I have started participating in Kaggle now. And I think I am starting to like it. So I started by learning Regression and this is the first ML problem I have attempted after 5 months since my resignation. I know, I know. The girl issue was on my mind for past few months and it was hard to concentrate for me. Now I am finally getting over her and using my time productively. Thank God. Phew !!

So you can check the problem here. At the time of writing this I am ranked at top 81% percentile which is a pretty bad number. I am trying to do better. Anyways learned a few good things about Regression. Apparently whatever I was doing by reading Lectures and MOOC's was not very fruitful.
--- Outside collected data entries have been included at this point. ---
N 1.171 4.793 13.791
N 3.167 6.791 13.792
N 0.359 7.603 13.777
N -2.434 8.411 13.771
Ta -2.058 4.021 15.233
Ta -4.83 4.807 15.187
Ta -7.667 5.622 15.172
Ta -0.032 5.969 15.22
Ta -10.415 6.375 15.155
Ta -2.847 6.792 15.186
Ta 1.994 7.993 15.224
Ta -8.406 8.381 15.191
Ta -3.663 9.628 15.174
Ta -6.42 10.367 15.196
Ta -1.217 1.165 15.271
Ta 0.796 3.179 15.269
Ta 2.786 5.175 15.32
Ta -5.641 7.603 15.251
Ta -0.816 8.777 15.311
Cu -6.507 4.689 17.241
Cu -2.725 8.471 17.238
Cu -9.609 7.434 17.337
Cu -5.468 11.582 17.341
Cu -2.266 2.542 17.418
Cu -0.575 4.23 17.422
Al -4.4 3.554 17.631
Al -8.997 4.958 17.6
Al -4.42 6.395 17.588
Al -1.588 6.365 17.612
Al 1.157 6.792 17.597
Al -7.696 9.639 17.56
Al -7.13 7.01 17.697
Al -5.054 9.099 17.7
Al 0.059 1.906 17.804
Al 1.781 4.058 17.799
Al 3.898 6.176 17.794
Al -0.806 8.773 18.719
Al 0.403 1.555 4.409
Ta -1.271 1.193 6.507
Ta 0.768 3.232 6.506
Ta -2.046 4.008 6.507
Ta -4.843 4.804 6.504
Ta 2.753 5.209 6.513
Ta -7.635 5.598 6.5
Ta -0.036 6.008 6.516
Ta -10.41 6.371 6.507
Ta -2.843 6.804 6.504
Ta -5.647 7.608 6.501
Ta 1.954 7.998 6.517
Ta -8.439 8.405 6.494
Ta -0.839 8.801 6.505
Ta -3.637 9.596 6.5
Ta -6.444 10.4 6.494
N 1.962 2.008 7.972
N -0.85 2.811 7.983
N -3.644 3.605 7.983
N 3.958 4.004 7.972
N -6.442 4.402 7.978
N 1.158 4.817 7.991
N -9.233 5.193 7.977
N -1.644 5.606 7.983
N 5.954 6 7.972
N -4.441 6.403 7.977
N 3.145 6.804 7.991
N -7.241 7.205 7.971
N 0.357 7.605 7.989
N -2.441 8.403 7.978
N -5.244 9.203 7.972
Ta -1.238 1.201 9.415
Ta 0.761 3.2 9.414
Ta -2.037 3.999 9.414
Ta -4.836 4.798 9.406
Ta 2.762 5.2 9.42
Ta -7.636 5.598 9.399
Ta -0.037 5.999 9.418
Ta -10.441 6.402 9.399
Ta -2.836 6.798 9.406
Ta -5.637 7.598 9.4
Ta 1.963 7.999 9.419
Ta -8.439 8.401 9.401
Ta -0.835 8.797 9.41
Ta -3.636 9.597 9.399
Ta -6.439 10.4 9.401
N -9.241 5.201 10.846
N 1.957 2.007 10.857
N -0.84 2.802 10.877
N -3.64 3.6 10.87
N 3.958 4.005 10.862
N -6.44 4.397 10.861
N 1.16 4.801 10.879
N -1.639 5.601 10.87
N 5.955 6.005 10.858
N -4.441 6.402 10.859
N 3.161 6.802 10.88
N -7.241 7.203 10.851
N 0.36 7.602 10.875
N -2.436 8.402 10.861
N -5.242 9.202 10.852
Ta -1.239 1.201 12.337
Ta 0.761 3.2 12.336
Ta -2.038 3.999 12.325
Ta -4.84 4.797 12.312
Ta 2.763 5.199 12.34
Ta -7.637 5.597 12.296
Ta -0.035 6 12.33
Ta -10.441 6.402 12.293
Ta -2.837 6.801 12.311
Ta -5.639 7.6 12.304
Ta 1.962 7.997 12.331
Ta -8.439 8.402 12.305
Ta -0.837 8.799 12.334
Ta -3.636 9.598 12.296
Ta -6.441 10.401 12.306
Cu -3.442 1.896 19.331
Cu 0.05 5.397 19.342
Cu -8.827 8.339 19.336
Cu -6.379 10.782 19.326
Cu -5.913 5.19 19.434
Cu -3.215 7.878 19.438
Al -1.899 3.857 19.831
Al -10.272 6.233 19.875
Al -1.132 1.064 20.378
Al 0.893 3.106 20.393
Al -8.302 4.278 20.583
Al -7.07 7.121 20.636
Al -5.142 9.059 20.634
Al -5.161 3.087 20.737
Al -3.853 5.818 20.719
Al 1.93 6.03 20.724
Al -1.116 7.131 20.741
Al 3.783 4.189 20.75
Cu -3.072 2.156 21.666
Cu -0.183 5.066 21.694
Cu -9.167 8.028 21.685
Cu -6.064 11.138 21.69
Cu -6.138 5.119 21.795
Cu -3.149 8.116 21.8
Al -1.055 3.037 22.847
Al 0.833 1.136 22.88
Al 1.88 4.126 22.909
Al 3.87 6.084 22.914
Al -4.086 4.178 23.026
Al -8.191 6.049 22.994
Al -2.202 6.073 23.032
Al -5.177 7.14 22.982
Al 0.811 7.171 22.953
Al -7.079 9.066 22.981
Al -1.106 9.091 22.961
Al -4.09 10.174 22.99
Cu -3.105 2.118 24.061
Cu -0.153 5.108 24.1
Cu -9.166 8.113 24.106
Cu -6.127 5.124 24.219
Cu -3.151 8.122 24.198
Cu -6.119 11.135 24.152
Al -2.207 4.181 25.244
Al 1.907 6.077 25.235
Al -1.072 1.184 25.261
Al -5.177 3.065 25.319
Al 0.783 3.062 25.251
Al -8.158 4.157 25.28
Al 3.807 4.174 25.281
Al -10.08 6.066 25.344
Al -7.149 7.152 25.303
Al -1.084 7.204 25.335
Al -5.222 9.088 25.308
Al -4.1 6.088 25.393
Cu -3.126 2.13 26.518
Cu -0.193 5.144 26.549
Cu -9.151 8.146 26.588
Cu -3.225 8.178 26.608
Cu -6.178 5.132 26.729
Cu -6.131 11.092 26.674
Al 0.69 1.294 27.487
Al -3.97 4.144 27.534
Al 1.777 4.214 27.525
Al 3.747 6.133 27.504
Al 0.871 7.137 27.54
Al -1.138 3.128 27.568
Al -9.013 4.835 27.727
Al -2.095 6.154 27.705
Al -0.955 8.946 27.682
Al -7.686 9.574 27.938
Al -7.429 6.92 28.005
Al -4.717 6.656 28.084
Al -5.125 9.287 28.122
Al -2.979 8.368 29.29

A slab (Al62Cu31N45Ta60), relaxed in r2SCAN with the first 48 atoms held:
198
Lattice="6.0007 6.0007 0 -12.0015 6.0007 0 0 0 35.87" pbc="T T F"
N 1.967 2.003 13.746
N -9.244 5.205 13.701
N -1.64 5.608 13.749
N 5.959 5.995 13.748
N -4.458 6.418 13.737
N -7.236 7.208 13.728
N -5.248 9.198 13.729
N -0.849 2.811 13.8
N -3.647 3.6 13.75
N 3.955 4.006 13.758
N -6.449 4.395 13.77
N 1.171 4.793 13.791
N 3.167 6.791 13.792
N 0.359 7.603 13.777
N -2.434 8.411 13.771
Ta -2.058 4.021 15.233
Ta -4.83 4.807 15.187
Ta -7.667 5.622 15.172
Ta -0.032 5.969 15.22
Ta -10.415 6.375 15.155
Ta -2.847 6.792 15.186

Not for me atleast.

My current submission is on github. Here's what I learnt:-

  • Basically most of the time you want your dependent and independent variable to be normally distributed. Read this answer on Quora.
  • You want to select dependent variables in such a way that are highly correlated with dependent variable and have low correlation among each other. Because situation of multicollinearity arises. That is same information is conveyed if correlation between two independent variables is high.
  • Homoescadicity - It was an interesting read. It says, that your residuals must be evenly distributed and should not vary with predictor variables.

What I have to try:-

  • Learn Cross Validation. At this point I am using RMSE as a metric.
  • Remove Outliers and check if they improve my model
  • Encode Categorical Variables - Haven't used any of them yet.
  • Use Lasso And Ridge Regression.
  • XGBoost - Read about this on Kaggle Only. Not sure what it is.